BuildLaw: In Brief 08.12.2009
In the recent High Court case of Kara Group Ltd (In Liquidation) v Gatley & North Holdings Developments Ltd, Justice Harrison granted an application for judicial review of an award made by an adjudicator under the Construction Contracts Act 2002.
The application for judicial review arose in unusual circumstances. Kara Group and North Holdings were parties to a construction contract to remove and dispose of peat from a subdivision near Ruakaka. A dispute arose regarding the payment of retentions of $33,099.00 and the parties referred the dispute to Dr David Gatley for adjudication.
During the adjudication process, Kara Group went into liquidation. Shortly after that, Dr Gatley released his determination. The covering letter that he sent with his determination said:
“I have released the determination not because of the threat of action from Kensington Swan…which I found to be extremely objectionable, but in an attempt to conclude the matter and to save all parties having to spend any further time and costs on what would, in my view, be expensive and pointless litigation.
I trust that it is obvious from the Determination that, after…North Holdings Developments have paid all of the outstanding balance of my fees (which are due by 5pm on Monday 11 May 2009) that there will be nothing for either [parties] to pay as a result of this adjudication.
I trust that all parties will agree that the outcome is both fair and just.”
The result of the adjudication and Dr Gatley’s determination with respect to his fees was such that Kara would receive nothing even though it was successful in the adjudication to the extent of $39,928.00.
Justice Harrison noted that it is unsurprising that neither party was satisfied with Dr Gatley’s notion of fairness or justice and that the parties had good reason to be dissatisfied.

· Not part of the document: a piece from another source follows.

−2 to +4%, and the resistance by over 4% in three. On 15 ordered grain boundaries in 11 conductors, 25 Å of each crystal in the slab changed the resistance by at most 0.5%. We also tested leaving out the program's second, refined self-consistent run. After a Gaussian smearing of 0.1 eV, that changed the resistance by about 1% at most in 15 boundaries of elemental metals, but by 5.5% in copper's coherent twin, which reflects only 3%, and by up to 10% in compounds. With Fermi–Dirac occupations at 300 K and k-points that span 57 Å, it changed by at most 2.5% in 18 small boundaries of six compounds, which include that worst one. As a second code, SIESTA with TBtrans repeated 14 of our smaller general boundaries and faults in PBEsol, on the same structures and by the same formula. Of those, 4 had guests, and all were drawn at random. It hadn't finished 7 more. Our DFT code's whole resistance differed from SIESTA's by a median 1.0%, and by at most 19%.", "lab_check": "We found no usable measurement of the resistance of a boundary or fault in such a compound. On elemental metals' clean boundaries this method missed its lab check, as in earlier studies, since real polycrystals resisted up to several times as much. These energies haven't been compared with measurements.", "geometry": {"chosen": "At random, from the boundaries with unlike planes on the two sides that fit a small periodic cell, are turned by over 15° and lie over 10° from a symmetric one, leaving out those near Σ3 to Σ11. It stands for a general boundary, but isn't a draw from a real film's.", "lower grain": {"plane": "(2 -8 7)", "along_x": "[3 -1 -2]"}, "upper grain": {"plane": "(-10 4 1)", "along_x": "[-1 -3 2]"}, "disorientation_deg": 27.8, "that_smallest_equivalent_rotation's_axis_from_the_boundary's_normal_deg": 46, "sigma": 13, "largest_strain_of_either_grain_in_the_plane_percent": 0.0, "r²SCAN_lattice_constants_A": [5.386, 5.386, 5.386]}, "doubts": ["Some of these results are doubtful; see the notes after them."], "energy_J_m2": {"r²SCAN": 1.08, "PBEsol": 1.1, "RPBE": 0.93}, "resistance": {"r²SCAN": {"specific_resistance_fOhm_m2": 4.12, "conductance_per_fOhm_m2": 0.1675, "perfect_crystal's_ballistic_conductance_per_fOhm_m2": {"lower grain": 0.553, "upper grain": 0.531}, "percent_of_channels_reflected": {"lower grain": 69.7, "upper grain": 68.4}, "percent_that_must_reflect_for_want_of_a_channel_at_the_same_wavevector_of_this_cell": {"lower grain": 9.0, "upper grain": 6.0}, "change_in_the_resistance_on_every_other_k_point_percent": -0.8}, "PBEsol": {"specific_resistance_fOhm_m2": 3.45, "conductance_per_fOhm_m2": 0.1929, "perfect_crystal's_ballistic_conductance_per_fOhm_m2": {"lower grain": 0.589, "upper grain": 0.566}, "percent_of_channels_reflected": {"lower grain": 67.3, "upper grain": 65.9}, "percent_that_must_reflect_for_want_of_a_channel_at_the_same_wavevector_of_this_cell": {"lower grain": 9.0, "upper grain": 6.0}, "change_in_the_resistance_on_every_other_k_point_percent": -2.7}, "LAK": {"specific_resistance_fOhm_m2": 4.64, "conductance_per_fOhm_m2": 0.1527, "perfect_crystal's_ballistic_conductance_per_fOhm_m2": {"lower grain": 0.532, "upper grain": 0.514}, "percent_of_channels_reflected": {"lower grain": 71.3, "upper grain": 70.3}, "percent_that_must_reflect_for_want_of_a_channel_at_the_same_wavevector_of_this_cell": {"lower grain": 9.0, "upper grain": 6.0}, "change_in_the_resistance_on_every_other_k_point_percent": -1.4}}, "its_range_across_methods_as_percent_of_their_mean": 29.1, "resistivity_that_one_such_boundary_across_a_line_every_10_nm_would_add_uOhm_cm": {"r²SCAN": 41.2, "PBEsol": 34.5, "LAK": 46.4}, "resistance_over_that_of_a_wall_that_scatters_every_electron_at_random": {"r²SCAN": 2.2, "PBEsol": 2.0, "LAK": 2.4}, "copper_by_the_same_methods": {"of": "the same boundary", "specific_resistance_fOhm_m2": {"r²SCAN": 0.175, "PBEsol": 0.174, "LAK": 0.179}, "this_one's_over_that": {"r²SCAN": 24, "PBEsol": 20, "LAK": 26}}, "another_form_of_this_boundary": {"about": "In r²SCAN, the highest form on which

Further, the coincidence of there being exact symmetry between the adjudicator’s determination of the amount of North’s liability and the amount of his fees, and the offsetting of each raises issues in relation to natural justice.
During the course of the hearing, counsel conferred and both agreed that the determination of Dr Gatley cannot stand. Accordingly, as the Court has the power to set aside a decision where it is the result of an invalid or incorrect exercise of a statutory power, Justice Harrison held that the decision was invalid.
There was no order of costs between the parties and, despite an application for costs against Dr Gatley on the basis that he was a party to the proceedings, Justice Harrison declined to exercise his discretion. He concluded that the result mandated by his judgment will be sufficient to meet the ends of justice.